Every /healthz response carries the same JSON shape. score in [0, 1] is the headline number; signalFactors is the per-signal decomposition used to derive it. Stable from day one — additive evolution only.

Response body
{
  "score": 0.92,
  "signals": {
    "eventLoopLagMs": 12,
    "database": "ok",
    "redis": "ok",
    "errorRate": 0.001,
    "memoryPressure": 0.45
  },
  "signalFactors": {
    "eventLoopLagMs": 1,
    "database": 1,
    "redis": 1,
    "errorRate": 0.99,
    "memoryPressure": 0.7
  },
  "lastTickAt": "2026-05-20T12:34:56.789Z"
}
PropertyTypeDescription
scorenumberAggregate health in [0, 1]. 1 = healthy; 0 = dead.
signalsRecord<string, value>Raw reading per signal. Numbers (latency, ratios) or short tokens ("ok", "timeout").
signalFactorsRecord<string, number>Each signal mapped to a health factor in [0, 1]; folded by the scorer.
lastTickAtstring (ISO-8601)Timestamp of the most recent evaluation.

Composing signals

The default withHealth.* middleware registers a single event-loop-lag signal. Apps that care about database / cache / queue health pass an explicit signals array. Each signal returns a numeric reading + a health factor; the scorer folds them into the headline score.

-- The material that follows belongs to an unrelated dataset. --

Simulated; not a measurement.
{"subject": "a clean grain boundary", "material": "MoSi2 (C11b)", "boundary": "(101)[010] symmetric tilt boundary", "method": "Plane-wave PAW DFT in our DFT code, at 0 K, without vibrations or spin–orbit coupling. The cell is a periodic bicrystal of 30 atoms, with two equivalent boundaries about 15 Å apart. r²SCAN relaxed its atoms (to 0.01 eV/Å, from a shaken start in place of the program's test for saddles) and its third vector, with the other two held at r²SCAN's bulk lattice. The boundary's energy is the bicrystal's excess over the perfect crystal, on the same k-points in the plane. The work of separation is the energy to part one boundary into two faces in the same repeat, so it has no plastic work and no larger reconstruction. The faces are as the cut leaves them, and may keep part of the boundary. r²SCAN relaxed the faces on a coarser mesh, and their energy is on the bicrystal's. The values in PBEsol and RPBE are single points on r²SCAN's structures, scaled evenly to each method's own bulk volume. The bicrystal's mesh has 230 k-points, a Gaussian smearing of 0.15 eV is extrapolated to none, and the smooth cutoff's middle is 450 eV in r²SCAN, 450 eV in PBEsol and 450 eV in RPBE. The search for lower electronic states was on for these energies.", "search": "Potentials only proposed the structures. 1,047 trials, many with annealing, varied the grains' slide and the boundary's number of atoms, in repeats of up to 4 coincidence cells, at the crystal's own composition. Most ran on the learned potential NEP89, and the learned potential PET-MAD ranked the best. The first two searches, which were independent, ended on the same energy. No other form came close on the potential, and r²SCAN relaxed this one. The cut is the weakest that the potential found among 11 flat and wavy ones, with the two weakest compared in r²SCAN.", "lab_check": "Our energies of conducting compounds' boundaries have no lab check, as we found no usable measurement.", "our_tests": "These are of samples from all our crystals. Of 62 boundaries searched again, about three times as long and from other seeds, 4 fell by 3 to 5% in energy and no other by over 1%. In 30, grains 1.7 times as thick changed the energy by 1.3% on average (at most 6.5%), and the excess volume by 0.03 Å (10% of its mean). In 11 others, chosen for their strained grains, grains 1.8 times as thick raised r²SCAN's energy by 2 to 15%. Relaxing 13 again, with no symmetry and the program's own tolerances and test for saddles, left 12 within 0.5%, while one grain of the other transformed. On six, VASP's r²SCAN was within 3% of our DFT code's in the work of separation, and in the energy within 4%, or 0.003 J/m² for a twin of 0.02.", "geometry": {"relation": "The upper grain is the lower one turned by 180° about the boundary's normal.", "disorientation_deg": 44, "lower_grain's_directions": {"x": "[010]", "y": "[-101]"}, "r²SCAN_lattice_constants_A": [3.202, 3.202, 7.818], "in_series": ["symmetric tilt about [010], at 136° (the tilt angle, which is 0° on (001))", "twins by 180° about the boundary's normal"]}, "boundary_energy_J_m2": {"r²SCAN": 0.573, "PBEsol": 0.686, "RPBE": 0.603}, "work_of_separation_J_m2": {"r²SCAN": 4.85, "PBEsol": 5.23, "RPBE": 4.22}, "agreement": "The methods agree on the sign of the boundary's energy, and span 20% of r²SCAN's value. The methods agree on the sign of the work of separation, and span 21% of r²SCAN's value.", "r²SCAN_form": {"about": "A bond joins unlike atoms within 3.28 Å, so any between like atoms go uncounted. An atom is disturbed if its nearest shells, of twelve or more atoms, lie, as a root mean square, over a tenth of the shortest bond from their places in either grain. A hole's radius is the distance from its middle to the nearest nucleus. Counts are for one boundary.", "excess_volume_A3_per_A2": 0.08, "repeat_in_coincidence_cells": 1, "repeat's_area_A2": 13.5, "the_boundary's_plane_is": "a mirror", "disturbed_atoms_per_nm2": 37.0, "net_bonds_missing_per_nm2": 0.0, "bonds_cut_in_separation_per_nm2": 29.6, "shortest_distances_A": {"bicrystal": {"Mo–Mo": 3.2, "Mo–Si": 2.54, "Si–Si": 2.26}, "bulk": {"Mo–Mo": 3.2, "Mo–Si": 2.6, "Si–Si": 2.58}}, "roomiest_hole's_radius_A": {"bicrystal": 2.15, "bulk": 1.73}}, "r²SCAN_sites": {"about": "The 3 most disturbed of the boundary's unlike sites, and then the bulk's.", "columns": ["element", "height_over_the_boundary_A", "in_each_repeat", "bonds", "shortest_bond_A", "mean_bond_A", "voronoi_volume_A3", "bader_charge_e"], "rows": [["Mo", 0.0, 1, 10, 2.59, 2.64, 14.2, 0.31], ["Si", 1.13, 2, 5, 2.54, 2.62, 13.4, -0.1], ["Si", 1.95, 2, 5, 2.59, 2.62, 13.4, -0.13], ["Mo", "bulk", null, 10, 2.6, 2.61, 13.3, 0.16], ["Si", "bulk", null, 5, 2.6, 2.61, 13.4, -0.08]]}, "r²SCAN_structure": {"about": "The relaxed bicrystal, in Cartesian Å. One boundary lies at z = 14.89, and the other at about 0.", "cell": [[3.202, 0.0, 0.0], [-1.601, 4.224, 0.0], [0.0, 0.0, 29.779]], "atoms": ["Mo 0.00 3.03 0.00", "Si 1.60 1.20 1.13", "Si 1.60 3.62 1.95", "Mo 0.00 1.82 3.00", "Si 1.60 0.02 3.99", "Si 1.60 2.41 4.97", "Mo 0.00 0.61 5.96", "Si 0.00 3.03 6.96", "Si 1.60 1.19 7.93", "Mo 1.60 3.62 8.93", "Si 0.00 1.82 9.92", "Si 0.00 4.21 10.90", "Mo 1.60 2.40 11.89", "Si 0.00 0.60 12.94", "Si 0.00 3.03 13.76", "Mo 1.60 1.20 14.89", "Si 0.00 3.03 16.02", "Si 0.00 0.60 16.84", "Mo 1.60 2.40 17.89", "Si 0.00 4.21 18.88", "Si 0.00 1.82 19.86", "Mo 1.60 3.62 20.85", "Si 1.60 1.19 21.85", "Si 0.00 3.03 22.82", "Mo 0.00 0.61 23.82", "Si 1.60 2.41 24.80", "Si 1.60 0.02 25.79", "Mo 0.00 1.82 26.78", "Si 1.60 3.62 27.83", "Si 1.60 1.20 28.65"]}, "notes_on_the_results": {"doubts": ["In r²SCAN, parting it into the crystal's plain relaxed faces would take 4.09 J/m², which is 16% less, but its cut left other faces.", "In r²SCAN and RPBE the cleaved cell is spin-polarised."]}, "run_times": ["search for the boundary's low forms, on the learned potential NEP89 (in LAMMPS) and the learned potential PET-MAD, 2 runs: 271 to 277 s each on 16 vCPUs (AMD EPYC).", "r²SCAN relaxation of the bulk, in our DFT code (3 atoms): 138 s on 16 vCPUs (AMD EPYC).", "r²SCAN relaxation of one form of the boundary, with single points of it and of the perfect crystal, in our DFT code (30 atoms): 79 s on 8 vCPUs (AMD EPYC).", "r²SCAN single points of the bicrystal and the perfect crystal, in our DFT code (30 atoms): 92 s on 16 vCPUs (AMD EPYC).", "search for the weakest cut, on the learned potential PET-MAD (30 atoms): 32 s on 16 vCPUs (Intel Xeon).", "r²SCAN relaxation and single point of the cleaved cell, in our DFT code, 2 runs (30 atoms): 243 to 277 s each on 16 vCPUs (AMD EPYC).", "PBEsol relaxation of the bulk, in our DFT code (3 atoms): 99 s on 16 vCPUs (AMD EPYC).", "PBEsol single points of the bicrystal and the perfect crystal, in our DFT code (30 atoms): 70 s on 8 vCPUs (AMD EPYC).", "PBEsol single point of the cleaved cell, in our DFT code (30 atoms): 49 s on 16 vCPUs (AMD EPYC).", "RPBE relaxation of the bulk, in our DFT code (3 atoms): 151 s on 16 vCPUs (AMD EPYC).", "RPBE single points of the bicrystal and the perfect crystal, in our DFT code (30 atoms): 75 s on 8 vCPUs (AMD EPYC).", "RPBE single point of the cleaved cell, in our DFT code (30 atoms): 57 s on 16 vCPUs (AMD EPYC)."]}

import { sylphxHealth } from '@sylphx/sdk/health'
import {
  eventLoopLagSignal,
  databaseSignal,
  redisSignal,
  errorRateSignal,
  memoryPressureSignal,
} from '@sylphx/sdk/health'

const errors = errorRateSignal({ window: '5s', degradedRate: 0.05 })

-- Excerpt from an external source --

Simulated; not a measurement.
{"formula": "MgHgSe2", "space_group": "Cm", "property": "relaxed structure and formation energy", "method": {"name": "r²SCAN+rVV10", "program": "dft", "known_error": "On compounds with a large volume per atom in our tests, it missed measured formation enthalpies by 0.06 eV per atom and volumes by 1.7% on average. Its competing phases and elements may have used any of our builds. Put on one zero, their energies agreed within 0.13 meV per atom in nine of ten, but about one magnetic run in fifty ended in another state."}, "notes": ["A learned potential took the relaxation's first steps, and DFT finished it. No distortion of lower symmetry was looked for, except any that an order of spins or orbitals brings, so the crystal may be unstable against one.", "The values with spin–orbit coupling rest on a further run, with no atom moved. All the others leave it out.", "The hull is built from a list of measured and predicted phases of these elements, in the same method. Most of those were relaxed by a learned potential and then loosely by DFT, which in a few left the potential's cell as it was.", "A label such as Mg1 counts that element's sites, in the structure's order.", "The formation energy is relative to hcp Mg, solid Hg and trigonal Se.", "Without spin–orbit coupling, a narrow gap in r²SCAN+rVV10 of a compound of Sb, Te, Hg or Tl can be too wide as well as too narrow."], "caution": "Some of these results are doubtful; see the notes after them.", "values": {"formation_energy_eV_per_atom": -0.828, "energy_above_hull_meV_per_atom": 35, "cohesive_energy_eV_per_atom": 2.82, "band_gap_eV": 1.03, "gap_is_direct": true, "least_direct_gap_eV": 1.03, "density_g_per_cm3": 5.79, "volume_Å3_per_atom": 27.43, "magnetic_order": "none", "formation_energy_with_spin_orbit_eV_per_atom": -0.833, "band_gap_with_spin_orbit_eV": 0.96, "least_direct_gap_with_spin_orbit_eV": 0.96, "dimensions_of_bonding": 3, "is_polar": true, "nearest_neighbours_Å": {"Mg–Se": 2.56, "Hg–Se": 2.66}, "neighbours": {"Mg1 and Mg2": "4 Se at 2.56 to 2.57 Å [MgSe₄ tetrahedron, angles 107 to 114°]", "Hg1 and Hg2": "4 Se at 2.66 to 2.67 Å [HgSe₄ tetrahedron]", "Se1 and Se3": "2 Mg at 2.56 to 2.57 Å and 2 Hg at 2.66 to 2.67 Å", "Se2": "1 Mg at 2.56 Å and 3 Hg at 2.66 Å", "Se4": "3 Mg (1 at 2.56 and 2 at 2.57 Å) and 1 Hg at 2.66 Å"}, "lowest_mixture_of_other_formulas": [{"formula": "HgSe", "space_group": "P3_221", "share_of_atoms": 0.5, "formation_energy_eV_per_atom": -0.254, "structure_is_from": "the Materials Project"}, {"formula": "MgSe", "space_group": "Fm-3m", "share_of_atoms": 0.5, "formation_energy_eV_per_atom": -1.473, "structure_is_from": "the Materials Project"}], "energy_above_that_mixture_meV_per_atom": 35}, "structure": {"cell": {"a": 14.17, "b": 4.289, "c": 7.339, "beta": 100.29}, "sites": [["Mg", "2a", 0, 0, 0], ["Mg", "2a", 0.2525, 0, 0.7483], ["Hg", "2a", 0.5027, 0, 0.5032], ["Hg", "2a", 0.75, 0, 0.2372], ["Se", "2a", 0.0693, 0, 0.7], ["Se", "2a", 0.3118, 0, 0.4379], ["Se", "2a", 0.5585, 0, 0.1754], ["Se", "2a", 0.8164, 0, 0.9197]], "relaxed_in": "r²SCAN+rVV10", "before_relaxation": {"source": "a calculated one from the Alexandria database", "space_group": "Cm", "cell": {"a": 14.391, "b": 4.351, "c": 7.455, "beta": 100.23}, "sites": [["Mg", "2a", 0, 0, 0], ["Mg", "2a", 0.2528, 0, 0.7498], ["Hg", "2a", 0.503, 0, 0.504], ["Hg", "2a", 0.7497, 0, 0.2386], ["Se", "2a", 0.07, 0, 0.7016], ["Se", "2a", 0.312, 0, 0.4402], ["Se", "2a", 0.5581, 0, 0.175], ["Se", "2a", 0.8167, 0, 0.921]]}}, "notes_on_the_results": {"notes": ["Through its 4 Se, each Mg shares corners with 5 Mg (Mg–Se–Mg 112 to 115°) and 7 Hg. Through its 4 Se, each Hg shares corners with 7 Mg and 5 Hg (Hg–Se–Hg 107 to 109°).", "The HgSe in the mixture lies 24 meV per atom below its usual form, which is in space group F-43m (COD 9000047).", "Another structure of this formula, one from Alexandria in space group Pmn2_1, lies 1 meV per atom below the crystal, which counts as a tie, and has nearly the same volume.", "No moments survive from a start with parallel spins.", "The band gap is direct, at Γ."]}, "run_times": {"relaxation_and_ground_state": ["The learned potential PET-MAD, first guess at the structure, which DFT may not use (8 atoms): 15 s on 4 vCPUs (AMD EPYC).", "r²SCAN+rVV10 single point, 3 runs (8 atoms): from 15 s (36 k-points) to 43 s (200 k-points) on 4 vCPUs (AMD EPYC), summing to 86 s.", "r²SCAN+rVV10 relaxation (8 atoms, 80 k-points, 5 steps): 12 s on 16 vCPUs (AMD EPYC).", "r²SCAN+rVV10 single point with band energies (8 atoms, 48 k-points, bands at 97 k-points): 11 s on 16 vCPUs (AMD EPYC).", "r²SCAN+rVV10 single point with band energies (8 atoms, 48 k-points, bands at 5 k-points): 19 s on 4 vCPUs (AMD EPYC).", "r²SCAN+rVV10+SOC single point with band energies (8 atoms, 36 k-points, bands at 10 k-points): 14 s on 16 vCPUs (AMD EPYC).", "Together these used 18 vCPU-minutes."]}}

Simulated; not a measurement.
{"formula": "FeRhAl2", "space_group": "P4/mmm", "property": "optical response and colour of a metal", "method": {"name": "r²SCAN", "program": "dft", "known_error": "In our tests on 21 metals, its reflectance near 633 nm missed the measured one by 4 percentage points in the median, but by 19 to 28 in copper, TiN and AuAl₂, and in an earlier test by 38 in VN."}, "notes": ["The spectrum is that of independent particles, without local fields or spin–orbit coupling. The free electrons' damping isn't calculated, but taken as 0.1 eV. The transitions between bands are smeared by 0.1 eV, and their lifetimes, which would smooth peaks and dips, are left out.", "A reflectance is a flat surface's at normal incidence, and the colour is that of its mirror reflection in daylight. They and ε are means over polarisations. The film is free-standing and has that mean ε, and the sunlight is AM1.5G. The sphere is far smaller than the wavelength, and a value for a range is a mean over photon energy. The dip is the lowest clear local minimum from 390 to 750 nm, and its place is only rough.", "These are the figures of the magnetic order that is given, and can change much with that order. The plasma energy and colour can be far off if the moments are false.", "The lowest plasmon is taken as the first energy at which ε₁ rises through zero with an ε₂ under 2, or under 5 if that zero is sharp. The strongest peak of energy loss can lie far higher. Over 8 eV ε₁ often grazes zero, so the plasmon can be many eV wide, and another zero could have counted. Its energy hasn't been tested against measurement.", "The remaining notes are on the crystal's structure and ground state.", "r²SCAN puts the magnetic metals Cr, Fe and Co too low in energy beside many of their compounds, so one that has been made can seem unstable, most of all where that element is among its competing phases.", "r²SCAN can give a metal moments that are too large, or that the real one lacks, and can choose the wrong order."], "values": {"unscreened_plasma_energy_of_free_electrons_eV": 3.31, "polarisation_of_plasmon_and_onset": "none, as they are those of the mean ε", "lowest_plasmon_eV": 20.4, "interband_onset_eV": null, "reflectance_percent": {"450 nm": 42, "550 nm": 55, "633 nm": 63, "650 nm": 63}, "permittivity_at_633_nm": {"ε1": -8.5, "ε2": 17}, "dip_in_reflectance": {"wavelength_nm": 410, "reflectance_percent": 36}, "interband_ε2": {"0.5 eV": 68, "0.75 eV": 40, "1 eV": 36, "1.25 eV": 36, "1.5 eV": 36, "2 eV": 16, "3 eV": 8.6, "5 eV": 8.3}, "plasmonic_quality_−ε1/ε2_at_633_nm": 0.5, "colour_CIELAB": {"L*": 79, "a*": 2, "b*": 14, "C*": 14}, "sunlight_absorbed_by_an_opaque_piece_percent": 41, "daylight_through_a_10_nm_film_percent": 34, "width_of_hyperbolic_range_eV": 0.0, "absorption_of_a_small_sphere_in_water_um2_per_um3": {"400 to 700 nm": 22, "700 to 1350 nm": 4.3}, "mean_interband_ε2_from_800_to_2500_nm": 42}, "structure": {"cell": {"a": 4.255, "c": 2.85}, "sites": [["Fe", "1a", 0, 0, 0], ["Rh", "1c", 0.5, 0.5, 0], ["Al", "2e", 0, 0.5, 0.5]], "relaxed_in": "r²SCAN", "starting_structure": "a calculated one from the Open Quantum Materials Database"}, "ground_state": {"method": "r²SCAN", "program": "dft", "energy_above_hull_meV_per_atom": 45, "magnetic_order": "antiferromagnetic"}, "notes_on_the_results": {"notes": ["The mean ε₁ first rises through zero at 0.81 eV, but with an ε₂ of 40 that is too damped to count as a plasmon. The lowest zero that is sharp, or has little loss, is the plasmon at 20.40 eV.", "Up to 8 eV, the mean ε₂ of the transitions between bands has a local peak of 8.8 at 5.1 eV. It is already over 1 at 0.3 eV, the lowest energy that is looked at, so no onset is given. A clear window, in which it stays under 1 just above the plasmon, is looked for only where the plasmon lies under 5 eV.", "At 633 nm, depending on the polarisation, it reflects 60% across c and 69% along c, a contrast of 9 points.", "The absorption of a small sphere of it in water has no strong, clear peak between 0.5 and 5 eV. The sphere's plasmon needs ε₁ near −3.5 and a small ε₂.", "From 7.54 eV to 8 eV, the highest that is looked at, ε₁ is negative for one polarisation and positive for another, and that is the widest of several such stretches. But to count as hyperbolic it has to be larger in size than ε₂ in both, and no such range is 0.05 eV wide. Within that stretch it comes nearest at 7.76 eV, where ε is −0.86 + 7.3i across c and 0.93 + 7.4i along c.", "The remaining notes are on the crystal's structure and ground state.", "Another structure of this formula, one from the Materials Project in space group I4/mmm, lies 14 meV per atom below the crystal."]}, "run_times": {"this_property": ["r²SCAN single point with independent-particle optics (8 atoms, 2,048 k-points, 94 bands, k·p interpolation between the k-points, spin-polarised): 68 s on 16 vCPUs (Intel Xeon)."]}}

const health = sylphxHealth({
  signals: [
    eventLoopLagSignal({ degradedMs: 5000, deadMs: 30000 }),
    databaseSignal({ ping: () => pool.query('SELECT 1') }),
    redisSignal({ ping: () => redis.ping() }),
    errors,
    memoryPressureSignal({ degradedRatio: 0.85 }),
  ],
})

// Track requests for the error-rate signal
app.use(async (c, next) => {
  try {
    await next()
    errors.recordSuccess()
  } catch (err) {
    errors.recordError()
    throw err
  }
})

Score interpretation

The runtime boundary maps the score to a three-tier gate. Apps don't make this decision — they just report the score. The boundary applies the thresholds below.

PropertyTypeDescription
score &gt; 0.8HealthyNormal traffic; service is reachable and responsive.
(0.5, 0.8]DrainNew traffic stops arriving; in-flight requests complete. No restart yet — service may recover.
score &le; 0.5RestartService is unhealthy; the runtime boundary triggers a controlled restart after the configured threshold.
The thresholds are conservative on purpose. signalFactors shows you exactly which signal pushed the score down — drill in via the Sylphx dashboard or any OTel sink.

Fleet migration codemod

Already running services with hand-rolled /health and /ready? The CLI codemod detects your framework, rewrites the entry file, and removes the legacy routes in one command.

Migrate one service
# Migrate an existing service in one command
bunx @sylphx/cli migrate health-checks

# Preview without writing
bunx @sylphx/cli migrate health-checks --dry-run

# CI guard — exit 1 if pending
bunx @sylphx/cli migrate health-checks --check

Once installed across multiple services, audit your fleet to see which still need attention.

Fleet status
# Audit your fleet — which services already migrated?
bunx @sylphx/cli migrate status

# Output (3-column dashboard):
#   Project    Service    Status
#   proj_abc   web        ✓ migrated
#   proj_abc   worker     ✗ pending
#   proj_xyz   api        ✓ migrated

Audit-grade evidence

Every health evaluation produces a SHA-256 prev-hash chained record. The chain is tamper-evident: rewriting any past evaluation invalidates every record after it. Export to JSON for compliance review and verify offline with the CLI.

Verify an exported chain
# Verify a tamper-evident history chain end-to-end
bunx @sylphx/cli health verify --file ./health-history.json

# Exit codes:
#   0 — chain verified, no tampering
#   1 — break detected (prints first break + sequence number)
#   2 — input file malformed
Pluggable HistoryStore interface lets compliance-grade deployments swap the default in-memory ring buffer for a persistent backend (Postgres, S3, cold storage). The hash chain remains the SSOT regardless of where records live.